On January 11-12, 2011, a Peer-To-Peer Exchange on Freight Performance Measures, sponsored by the Federal Highway Administration, was convened in Baltimore. “The main objective of the meeting was to identify and discuss issues and needs surrounding performance management systems for freight at the Maryland Department of Transportation (Federal Highway Administration, 2011).” Whereas the Peer Exchange “identified commonly-tracked performance measures” such as travel speeds and delay reduction, questions were raised as to what the freight-specific economic performance measures should be and how they would be measured. The questions came from the notion that traditional measures are hardly freight-specific. Moreover, the general public does not recognize the benefits because of their often-negative perceptions of freight transportation. The authors suggested at the Peer Exchange the development of performance measures that are tangible and visible to the general public, ones that measure the economic impacts of the freight industry in terms of jobs and income rather than the impacts of government actions on the freight industry’s competitiveness/productivity. The general public is more interested in jobs and income rather than reliable and efficient freight movement. Highlighting jobs and income as effects of improved freight movement is critical information for public outreach promoting the importance of freight movement, which people used to take for granted.
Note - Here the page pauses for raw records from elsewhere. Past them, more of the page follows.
1. Mn$_{2}$CuKBr$_{8}$ (space group No. 147): r2SCAN+U+rVV10 volume 28 Å³ per atom
2. LuBr$_{2}$Cl (space group No. 5): r2SCAN+rVV10 volume 31 Å³ per atom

Within DFT-HSE06, CoTiO3 (R-3) (on the r2SCAN structure) (remark: on the structure from r²SCAN) is found to have an ion-clamped dielectric constant of 5.24. In experiments on CoTiO3 (R-3), the electronic permittivity is 4.08 (ilmenite, single crystal, along c, 300 K, far-infrared reflectivity fit). chalcopyrite zinc tin arsenide (I-42d) was studied in HSE06+D3, where its ion-clamped dielectric constant equals 11.6. As measured, it has an electronic permittivity of 13 (in the basal plane). Within r²SCAN0, pyrite iron disulfide is found to have an ion-clamped dielectric constant of 8.11. In experiments on it, the electronic permittivity is 19.8 (298 K). Within DFT (LDA), BaGd2O5Zn (Pnma) is found to have an ion-clamped dielectric constant of 4.95. 6H-perovskite Ba3O9Sb2Zn was studied in DFT-r2SCAN, where its ion-clamped dielectric constant equals 3.96. Within r²SCANh, LiMgO4V (Cmcm) is found to have an ion-clamped dielectric constant of 3.29. Within HSEsol, chalcopyrite copper gallium sulfide is found to have an ion-clamped dielectric constant of 6.49. In experiments on it, the electronic permittivity is 6.15 (298 K). LiI (Fm-3m) was studied in HSEsol, where its ion-clamped dielectric constant equals 3.99. As measured, it has an electronic permittivity of 3.8.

DFT results

With r2SCAN ΔSCF on r2SCAN+rVV10 geometries, we obtain for an F atom (bonded to Mo; one of 2 alike) of intact adsorbed MoF6 on clean Mo(110) surface (coverage 0.89 per nm²) (remark: not checked against measurements; at best metastable, as a reacted form is lower) a F 1s initial-state shift vs. Mo-bound F in MoF₆(g), adsorbate-free surface work function added of -2.27 eV.

With LAK on r2SCAN geometries, we obtain for a Zn atom (bonded to 5 O; 3.65 Å from the defect) at an O vacancy holding one H (charge +1; as H on metal; the missing O was bonded to 3 In and 1 Ga; nearest metals Ga at 2.1 Å, In at 2.2 Å, In at 2.3 Å, In at 2.6 Å and Zn at 3.6 Å) in amorphous In-Ga-Zn oxide (In:Ga:Zn = 3:2:1) (remark: such values missed their lab check; a learned potential made the glass) a nuclear quadrupole coupling constant C_Q of ⁶⁷Zn of 25.1 MHz.

With CCSD(T)//ωB97X-D3(BJ), we obtain for the gas-phase dissociative electron attachment e⁻ + NsBu2 → CH3CHNCH(CH3)CH2CH3 + C2H5⁻ (parent molecule: di-sec-butylaminyl radical) (remark: not checked against measurements) a reaction threshold energy from thermochemistry at 0 K of 0.97 eV.

Calculations on a surface Si atom (bonded to 3 N, and to F of the adsorbate; 1.4 Å below the adsorbate-free surface's top heavy atom) beside reacted XeF2 (split into Xe (with no bond to the surface), F (with no bond to the surface) and F (on Si)) on β-Si₃N₄ (0001) facet functionalized with NH₂ at 6.0/nm² and NH at 6.0/nm² (coverage 0.67 per nm²) with r2SCAN on r2SCAN+rVV10 geometries (remark: other products may be lower) yield a Bader atomic charge q(Si) in the electronic ground state of 3.13 e and a final-state Bader charge of Si, including the core-hole charge of 3.14 e.

With ωB97M-V/C-PCM//B3LYP-D4, we obtain for the aqueous cleavage of the Si-Si bond of SiH3-SiH3 (a cluster model of silicon) by water (helped by F⁻) (3 further explicit waters, etchant at 1 mol/L, direct path with no adduct) (remark: this method missed its lab check; the change with temperature is unreliable; rough, as its top isn't a saddle) a common logarithm of the transition-state theory (TST) rate per bond per second in 1 molar etchant at 80 °C of -2.8.

With transition-state theory on ωB97M-V//r2SCAN+rVV10, we obtain for (cyclopentadienyl)tris(dimethylamido)hafnium adsorbed on a full inhibitor layer of 1,3-dimethylimidazol-2-ylidene (bound by IMe + H* → C5H9N2*; 0.8 per nm²) on amorphous HfO₂ with 6.7 OH per 100 Å² of surface (1.19 nm² cell) (remark: not checked against measurements; it binds more strongly between the inhibitors; one patch of a glass that a learned potential made; with estimated vibrations) an Arrhenius E_des for intact molecular desorption at 250 °C of 1.38 eV, a log10 k_des (k_des in s⁻¹) for desorption of the intact molecule at 150 °C of 7.7, a log10 k_des (k_des in s⁻¹) for desorption of the intact molecule at 250 °C of 10.8 and a log10 k_des (k_des in s⁻¹) for desorption of the intact molecule at 350 °C of 13.0.

Calculations on an O atom (bonded to 1 In, 1 Ga and 1 Zn at 1.81 to 2.17 Å) in amorphous In-Ga-Zn-O (In:Ga:Zn = 5:1:3) (defect-free, quenched sample 1) with r²SCAN (remark: such values missed their lab check; a learned potential made the glass) yield an oxygen-17 quadrupolar coupling C_Q of 4.11 MHz and an electric-field-gradient (EFG) asymmetry η of 0.25.

Calculations on Ru at the coincidence interface of Cu(111) with O-terminated α-quartz SiO2(0001) (substituting on the most open Cu site, one solute atom per 0.66 nm², matched at 4:1 surface cells, rotated by 0°, SiO2 strained by 2.8% and 2.8%) with r²SCAN (remark: not checked against measurements; an idealized interface, with no sites tried inside the SiO2) yield an impurity segregation energy with respect to the substitutional position in bulk Cu (negative = attractive) of 0.73 eV.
DFT results

| formula | symmetry | system | theory | ionization potential [eV] |
|---|---|---|---|---|
| Cd3Se2Te | Imm2 | (010) surface, d_slab = 13.2 Å | DFT-PBEsol | 5.38 |
| BaCaCdAsBi | Cmc2_1 | (100) surface, d_slab = 4.6 Å | DFT-PBEsol | 2.91 |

Computed values

At the r2SCAN level, Sr₃Cu₄Si₄ (space group Immm) shows a smallest silicon–silicon separation d_min of 2.39 Å, a Cu–Si nearest-neighbor distance of 2.41 Å and a Sr–Cu nearest-neighbor distance of 3.17 Å.
At the r2SCAN+U level, Li₂CrCl₄ (space group C2/m) shows an effective mass of holes at an angle of 24° to [10−1] of 4.1 m_e, an effective mass of holes in the b direction of 8.1 m_e and an effective mass of holes at an angle of 13° to [101] of 19 m_e.
According to r2SCAN, Mo₂GaB (space group P6₃/mmc) has a ρλ along the worst axis of 19.8 ×10⁻¹⁶ Ω m².
At the r2SCAN level, Yb₅Pt₂ (space group C2/c) shows a calculated Eg (with SOC) of 0.00 eV.
According to r2SCAN+U, Ba₂ScMoO₆ (space group P4₂/mnm) has a ΔEf of -3.12 eV atom⁻¹.
According to HSE06, C₁₆H₁₁NOS (space group Cc) has a calculated band gap of 3.15 eV.
According to r2SCAN+rVV10, C14H22Cd2N6O12 (space group P-1) has a ratio of bulk to shear moduli (K/G) of 2.56, a longitudinal sound velocity vL of 3.82 km s⁻¹, a shear wave velocity of 1.94 km s⁻¹, a Debye velocity of 2.17 km s⁻¹, a θD of 308 K and a lower limit of lattice thermal conductivity of 0.97 W/m-K.
At the r2SCAN+U shifted to the HSE06 gap level, CaLaCrVO₆ (space group Pc) shows a zero-frequency electronic refractive index of 2.26, an ε∞ of 5.12, a refractive index at 589 nm of 2.37, a static electronic birefringence of 0.080, a birefringence at 589 nm of 0.092 and an Abbe number (νd) of 13.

Simulation summary

compound & space group & theory & volume [Å³/atom] \\
\hline
tetragonal MnCuGa$_2$ & P4/mmm & r2SCAN & 13.5 \\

First-principles data

Calculations on an In atom (neighbours O at 2.10, 2.12, 2.15, 2.23, 2.29 and 2.38 Å; nearest metal Zn at 3.14 Å) in a-InGaZnO₄ at a low density of 5.24 g/cm³ (defect-free, quenched sample 5) with LAK ΔSCF on r²SCAN geometries (remark: not checked against measurements; a learned potential made the glass) yield a core-level In 3d binding-energy shift (relative to its element's mean in the defect-free film) of -0.09 eV.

With r2SCAN+rVV10, we obtain for La5ScO9 (P3m1) a calculated band gap of 3.64 eV. Calculations on trigonal STe$_{5}$Zr$_{3}$ (P3m1) with DFT-LDA yield a calculated band gap of 0.00 eV. Calculations on tetragonal AgSeTl (P4/mmm) (under an applied pressure of 15 GPa) with WC yield a calculated band gap of 0.00 eV. With PW91+SOC, we obtain for trigonal Ge$_{2}$Sc$_{2}$Se$_{5}$ (P-3m1) a calculated band gap of 0.75 eV. When unstrained Fe (phase not stated) is measured, the band gap is 0 eV (a metal, no gap). Calculations on tetragonal elemental iron (Fe) (I4/mmm) (under uniaxial strain of -0.8% in the [100] direction) with GGA-PBEsol yield a calculated band gap of 0.00 eV. With r²SCAN, we obtain for cubic Li$_{3}$Zn (Fm-3m) a calculated band gap of 0.00 eV. Experiment gives unstrained LiNbO3 (R3c) a band gap of 4.0 eV (approximate). Calculations on ferroelectric LN (R3c) (under uniaxial strain of +2.4% in the [0001] direction) with GLLB-SC yield a calculated band gap of 5.99 eV. With GGA-PBE, we obtain for ZrPdSi2 (P21/m) (at 6 GPa) a calculated band gap of 0.00 eV. In the lab, Mg0.5Zn0.5O (alloy) shows a band gap of 4.5 eV (film, metastable solid solution). Calculations on orthorhombic MgO$_{2}$Zn (Cmmm) (biaxial ε$_{∥}$ = +0.8%, (001) plane) with LDA (VWN) yield a calculated band gap of 1.90 eV. With LDA+U, we obtain for Sr2TiNbO6 (P4/mmm) (+2.4% uniaxial strain along [110], other dimensions held) a calculated band gap of 0.00 eV. Calculations on InGa2Al3P6 (Cm) (+0.8% uniaxial strain along [001]) with GGA-PBEsol yield a calculated band gap of 1.35 eV. Calculations on orthorhombic Br$_{2}$HMgNa (Pmmm) with PBEsol+D3(BJ) yield a calculated band gap of 3.79 eV.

## SiO2 [Cc], +1.5% biaxial strain in the (001) plane, other dimensions held
r²SCAN results
remark: doubtful
hole mass (harmonic mean over directions): 2.115 m_e

## ordered CdSe₀.₁₂₅Te₀.₈₇₅ [Pmm2, #25], same cell size and shape as Hg₈SeTe₇
r²SCAN results
hole mass (harmonic mean over directions): 0.239 m_e

## PdGeS₂Se [C2/m, #12], biaxial ε∥ = +1.5%, (010) plane
rev-vdW-DF2 results
hole mass (harmonic mean over directions): 1.239 m_e
energy relative to the unstrained cell: 0.965 meV/atom
mean in-plane stress, positive in tension: 0.541 GPa

## Ti4Co3IrBi4 [P-43m]
r²SCAN results
hole mass (harmonic mean over directions): 0.568 m_e
median energy of the optical transitions: 2.731 eV

## Ge₅Si₂ [R3m, #160], pressure: 4.5 GPa
r²SCAN results
hole mass (harmonic mean over directions): 0.128 m_e

## CsB₃S₅ [P1, #1], ε_[100] = +1.5%, uniaxial
optB88-vdW results
remark: doubtful
hole mass (harmonic mean over directions): 2.140 m_e

## AgNaIn₂Te₄ [I4̄2m, #121]
MS2 results
hole mass (harmonic mean over directions): 0.275 m_e

## CsBiF4 [C2]
r²SCAN results
remark: doubtful
hole mass (harmonic mean over directions): 2.412 m_e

First-principles data

Calculations on Sb substituting for Bi in BaBi3 (Pm-3m) (1 in 24) with PBEsol (remark: doubtful) yield a mean density of states in a window of roughly ±0.4 eV centred on E_F of 0.540 states/eV per atom.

Past studies’ definition of the freight industry—e.g., a 2016 study by Federal Highway Administration (Federal Highway Administration, 2016)—was defined too broadly, including non-transportation specific sectors such as manufacturing, wholesale, and retail. Freight movement costs are already accounted for by such sectors’ business models, and they are a small fraction of the total business revenue and costs. Such a broad definition of the freight industry resulted in a largely inflated estimate of the industry’s economic impact. To the best of the authors’ knowledge, no study has clearly measured the contributions of the freight industry, built on a clear and stringent definition of the industry, to the economy of a sub-national level.

This paper provides an objective assessment of the economic contribution of the freight industry to Maryland’s economy. The economic contribution was measured as jobs, income, and gross domestic product (GDP) generated directly, indirectly and induced by the freight industry. The freight industry was defined as industry sectors whose primary purposes are to provide freight transportation services and/or support services.